On Thursday, after the European markets closed in the red, dragged down by concerns over Greece and disappointing economic data, US stocks closed in positive territory, with most investors turning their attention to the quarterly results of Starbucks and rumours that Comcast is going to withdraw its acquisition bid for Time Warner Cable due to regulatory opposition.

Seattle-based Starbucks, the world’s largest coffee-shop chain, reported earnings after the closing of US markets, posting revenue that exceeded expectations and profit in line with analysts’ forecasts. The company reported revenue for $4.56 billion in the first quarter of the year, $30 million ahead of analysts’ predictions and 18% up from the same period in 2014. The coffee-shop chain confirmed to be one of the best run companies within the consumer discretionary sector, able to deliver compounded sales growth, quarter after quarter for the past 10 years. Despite the strong dollar is likely to have negatively impacted the value of revenues generated outside US, the firm reported an increase in global same-stores sales of 7%, up from the 4.9% expansion rate registered in the previous quarter, and ahead of the a 5.1% anticipated by analysts. The two major drivers behind the revenues’ growth were diversification and technology. While the bulk of revenues are still generated in US, the company’s global reach gives Starbucks room to grow in relatively new markets such as South America, China and the Pacific region where the coffee-chain expects to open around 850 new stores in 2015. With its domestic market becoming increasingly suture, the ability to expand overseas is helping the firm to sustain its revenue growth target of 16%-18%. Starbucks has also begun to rip the fruits of products’ expansion, with food and tea supporting revenues and profitability by attracting customers outside the traditional coffee segment. The second major driver was technology, which powers the company’s mobile-phone payment app and enables customers to place orders before arriving at the desired coffee shop. By positively contributing to the company’s results, it seems that CEO Howard Schultz’s bet on investing in continuous innovation and technology is paying off, shaking off concerns over the ability of Starbucks to implement its expansion and innovation strategy.
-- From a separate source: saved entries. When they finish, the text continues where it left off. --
None of the values below was calculated or measured; each is a machine-learned estimate of what the named method would yield. Some random noise has been added.

Applied to Co(0001) in contact with Ga2O3(100) (β-gallia type) across an interface containing 0.60 ML of N (remark: this method failed a lab check: a work of adhesion's change between two substrates), ML-estimated r2SCAN+rVV10 gives the work of separation (relaxed, with the impurity staying on whichever surface gives the lower energy) as 0.5 J/m².
If ML-estimated r2SCAN+rVV10 is used for Ru(0001) deposited over 6.2 atoms/nm² of S on TiSi2(010) (C54 type) (remark: this method has passed no lab check, and failed one on pairs that react), the resulting relaxed work of adhesion is about 2.4 J/m².
With ML-estimated r2SCAN+rVV10, the relaxed adhesion energy (work per area to split the interface, minimized over which surface keeps the impurity) for the interface between Rh(111) and monazite-type LaPO4(010) containing 3.5 C atoms per square nanometre (remark: this method failed a lab check: a work of adhesion's change between two substrates) is 0.8 J/m².
The entry for the interface between NiAl(110) and FeB-type TiB(101) containing F impurities at 1.3e15 cm⁻² (remark: not checked against measurements) records the ML-estimated DFT-r2SCAN relaxed separation work as 0.04 J/m².
Turning to rhombohedral perovskite-type LaAlO3(10-14) covered first with 7.4e14 H atoms per square centimetre and then with Ru(0001) (remark: this method failed a lab check: a work of adhesion's change between two substrates), the ML-estimated r2SCAN+rVV10 relaxed separation energy per unit area amounts to 1.19 J/m².

Surrogate-model predictions

| crystal | theory | remark | work of separation [J/m^2] |
|---|---|---|---|
| P-3m1 SiTe2(0001) on Pmc21 ScAlN2(010) [wurtzite (10-10)] | ML-r2SCAN+rVV10 | this method failed a lab check: work of separation | 0.96 |
| TiAl(110)/CdSnAs₂(100) interface | ML-r2SCAN+rVV10 | this method failed a lab check: work of separation | 1.7 |
| Cmcm CaAg(001) on Pm-3m SrHg(111) | ML-r2SCAN+rVV10 | - | 1.29 |
| Pm-3m LaPb3(100) on P4/mbm Mo3B2(100) | ML-r2SCAN+rVV10 | - | 2.49 |
| Sn(110)/TiTe₂(0001) interface | ML-r2SCAN+rVV10 | - | 0.53 |
| Ta₂C(0001)/TiSe₂(0001) interface | ML-r2SCAN+rVV10 | - | 2.33 |
| Ni₂Si(100)/Ca₃SiO(100) interface | ML-r2SCAN+rVV10 | this method failed a lab check: work of separation | 2.19 |
| La₂TiO₅(100)/AgCl(110) interface | ML-r2SCAN+rVV10 | - | 1.35 |
| P4/mmm TiAl(001) on Cmcm ZrSi(001) | ML-r2SCAN+rVV10 | - | 3.49 |
| PdCoO₂(0001)/BiSe₂(100) interface | ML-r2SCAN+rVV10 | this method failed a lab check: work of separation | 3.08 |
| V₃Sn(100)/In₂O₃(100) interface | ML-r2SCAN+rVV10 | this method failed a lab check: work of separation | 3.39 |
| Im-3m W(110) on C2/m BaBiO3(010) | ML-r2SCAN+rVV10 | this method failed a lab check: work of separation | 3.45 |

Estimated by a model fitted to DFT

estimated HSE06 predicts that substitutional Sn on the Si sublattice beside Mg in place of one Si atom in 4H-SiC (P63mc) (remark: shallow levels aren't counted) has a 0/-1 ionization level above the VBM of 0.71 eV.

surrogate HSE06 predicts that a nearest-neighbor pair of substitutional W on the Hf sublattice and P on the Hf site in monoclinic HfO2 (remark: shallow levels aren't counted) has an energy of the +2/+1 transition above the valence band top of 3.56 eV.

Surrogate-model predictions

| crystal | system | theory | binding energy (positive if they attract) (As_Si(+1) + Ni_i(0) → As_Si–Ni_i(+1)) [eV] |
|---|---|---|---|
| 4H-SiC | As atom occupying a Si site next to interstitial Ni | surrogate HSE06 | 0.09 |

Approximate values: calculated results with some random noise added.

According to approximate HSE06, the binding energy (positive if they attract) (between neutral defects) for the silicon-boron pair (SiGa–BGa) in zinc-blende AsGa equals about -0.33 eV.
Approximate HSE06 puts the binding energy (positive if they attract) (between neutral defects) for the zirconium-titanium pair (ZrHf–TiHf) in hafnium oxide HfO2 (Pca21) at 0.07 eV.
Approximate HSE06 puts the binding energy (positive if they attract) (between neutral defects) for the zirconium-magnesium pair (ZrAl–MgAl) in wurtzite AlN (P63mc) at 4.79 eV.
Q: What is the approximate HSE06 binding energy (positive if they attract) (between neutral defects) for the hydrogen-phosphorus pair (H_i–P_C) in diamond (C)? A: 3.70 eV.
Question: For the magnesium-beryllium pair (MgC–BeC) in C (Fd-3m), what is the binding energy (positive if they attract) (between neutral defects) in approximate HSE06? Answer: about 6.8 eV.
The approximate HSE06 functional places the binding energy (positive if they attract) (between neutral defects) for C on O's site next to a vacancy of O in α-Al2O3 (R-3c) at about 1.75 eV.
As for the tin-tin pair (SnHf–SnHf) in monoclinic HfO2 (P21/c), the binding energy (positive if they attract) (between neutral defects) with approximate HSE06 comes out at about 0.07 eV.
Our approximate HSE06 estimate of the binding energy (positive if they attract) (between neutral defects) for Sn on Ga's site next to Sn on Ga's site in zinc-blende GaAs (F-43m) is -0.61 eV.
For the binding energy (positive if they attract) (between neutral defects) of the oxygen-gallium pair (O_i–Ga_Al) in α-Al2O3, approximate HSE06 yields 0.29 eV.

The reported EPS of $0.33 per share was in line with expectations, with the company confirming its guidelines for a FY15 EPS of $1.77-$1.79, better than the market consensus of $1.57.

Starbucks’ shares gained 2.27% ahead of the results and an additional 4.20% in after-hours trading, confirming to be a winning investment that has appreciated almost 22% since the beginning of the year, and over 41% throughout the past 12 months. In addition the company is also rewarding shareholders with a quarterly dividend of $0.16 per share, which was recently increased by 23.5%, and by undertaking a 2 to 1 stock split which has made the stock more retail-friendly.

Investors’ attention was also grabbed by rumours that Comcast, the US largest cable and contents provider, will withdraw its bid to acquire Time Warner Cable, the country’s second largest cable provider, due to regulatory opposition that has “the facto” killed the deal. The Department of Justice and the FCC have both expressed their opposition to the merger aimed concerns that the newly combine entity would have retained way to much market share and pricing power, lowering completion and consumers’ choices for a service provider. Facing a long legal process without certainty of successful approval, Comcast seems to have decided to drop the $ 45.2 billion merger and will now try to refocus on customers’ retention, internet subscribers’ expansion and competitive contents’ development.

Following the news, share in Comcast rose 0.8% during regular trading. Shares in Time Warner Cable were down 0.6%, while its bonds lost over $782 million in value with the company’s $1.25 billion 4.5% notes due in 2042 plunging as much as 5.6 cents to 90.6.